Specifies the list of column(s) that uniquely identifies each row of
the input argument "test". The argument is used to ensure
deterministic results for functions which produce results that vary
from run to run.
Types: str OR list of Strings (str)
test_block_size:
Optional with when "force_mapreduce" is 'True', disallowed otherwise.
Specifies the partition block size of testing data to use when
"force_mapreduce" set to 'True'. Omitting this argument will start to
estimate the value automatically. Specifying an inappropriate
'test_block_size' can degrade performance.
Note:
"test_block_size" argument support is only available when teradataml is connected to Vantage 1.3.
Types: int
output_responses:
Optional when "output_prob" is 'True', disallowed otherwise.
Specify 'response_column' for which to output probability. If you specify output_prob=True and omit
'response_column', the function adds the column prob to the output teradataml DataFrame.
If you set "output_prob" to 'True' and specify 'response_column', then the function adds the specified
response columns to the output table Dataframe
Note:
"output_responses" argument support is only available when teradataml is connected to Vantage 1.3.
Types: str OR list of strs
RETURNS:
Instance of KNN.
Output teradataml DataFrames can be accessed using attribute
references, such as KNNObj.<attribute_name>.
Output teradataml DataFrame attribute name is:
1. output_table
2. output
RAISES:
TeradataMlException
EXAMPLES:
# Load the data to run the example
load_example_data("knn", ["computers_train1_clustered","computers_test1"])

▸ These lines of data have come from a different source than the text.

Relaxed structures: HfTiPd4

The Hf and Ti atoms of HfTiPd4 were arranged in different patterns on the sites that they share. All patterns used one cell of 24 atoms with 8 of these sites, and the atoms and the lattice relaxed.

HfTiPd4 (Cmmm), relaxed in PBEsol (Quantum ESPRESSO):
{"group": "Cmmm", "cell": {"a": 4.681, "b": 8.616, "c": 4.674}, "sites": [["Hf", "2a", 0, 0, 0], ["Pd", "4i", 0, 0.341, 0], ["Pd", "4j", 0, 0.1612, 0.5], ["Ti", "2c", 0, 0.5, 0.5]]}

HfTiPd4 (Pmma), relaxed in r2SCAN (VASP) (doubtful: it relaxed to a cell whose proportions differ from the given one's by over 8%):
{"group": "Pmma", "cell": {"a": 6.672, "b": 8.714, "c": 6.624}, "sites": [["Hf", "2b", 0, 0.5, 0], ["Hf", "2e", 0.25, 0, 0.2493], ["Pd", "4g", 0, 0.1608, 0], ["Pd", "4h", 0, 0.158, 0.5], ["Pd", "4k", 0.25, 0.3402, 0.7413], ["Pd", "4k", 0.25, 0.342, 0.2592], ["Ti", "2d", 0, 0.5, 0.5], ["Ti", "2e", 0.25, 0, 0.7493]]}

HfTiPd4 (P42/mmc), relaxed in r2SCAN (VASP):
{"group": "P4_2/mmc", "cell": {"a": 6.646, "c": 8.714}, "sites": [["Hf", "4l", 0, 0.2498, 0], ["Pd", "8o", 0, 0.2592, 0.3398], ["Pd", "8p", 0.2586, 0.5, 0.1575], ["Ti", "4k", 0.2502, 0.5, 0.5]]}

HfTiPd4 (P4/mmm), relaxed in PBEsol (Quantum ESPRESSO):
{"group": "P4/mmm", "cell": {"a": 3.309, "c": 8.602}, "sites": [["Hf", "1a", 0, 0, 0], ["Pd", "2g", 0, 0, 0.3444], ["Pd", "2h", 0.5, 0.5, 0.165], ["Ti", "1d", 0.5, 0.5, 0.5]]}

HfTiPd4 (P4/mmm), relaxed in r2SCAN (VASP):
{"group": "P4/mmm", "cell": {"a": 3.328, "c": 8.695}, "sites": [["Hf", "1a", 0, 0, 0], ["Pd", "2g", 0, 0, 0.3447], ["Pd", "2h", 0.5, 0.5, 0.164], ["Ti", "1d", 0.5, 0.5, 0.5]]}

# Create teradataml DataFrame objects.
# The "computers_train1_clustered" and "computers_test1" remote tables
# contains five attributes of personal computers price, speed, hard disk
# size, RAM, and screen size.
computers_train1_clustered = DataFrame.from_table("computers_train1_clustered")
computers_test1 = DataFrame.from_table("computers_test1")
# Example 1 - Map the test computer data to their respective categories
knn_out = KNN(train = computers_train1_clustered,
test = computers_test1,
k = 50,
response_column = "computer_category",
id_column = "id",
distance_features = ["price","speed","hd","ram","screen"],
voting_weight = 1.0
)
# Print the result DataFrame
print(knn_out)
- __repr__(self)
- Returns the string representation for a KNN class instance.
- get_build_time(self)
- Function to return the build time of the algorithm in seconds.
When model object is created using retrieve_model(), then the value returned is
as saved in the Model Catalog.
- get_prediction_type(self)
- Function to return the Prediction type of the algorithm.
When model object is created using retrieve_model(), then the value returned is
as saved in the Model Catalog.
- get_target_column(self)
- Function to return the Target Column of the algorithm.
When model object is created using retrieve_model(), then the value returned is
as saved in the Model Catalog.
- show_query(self)
- Function to return the underlying SQL query.
When model object is created using retrieve_model(), then None is returned.
|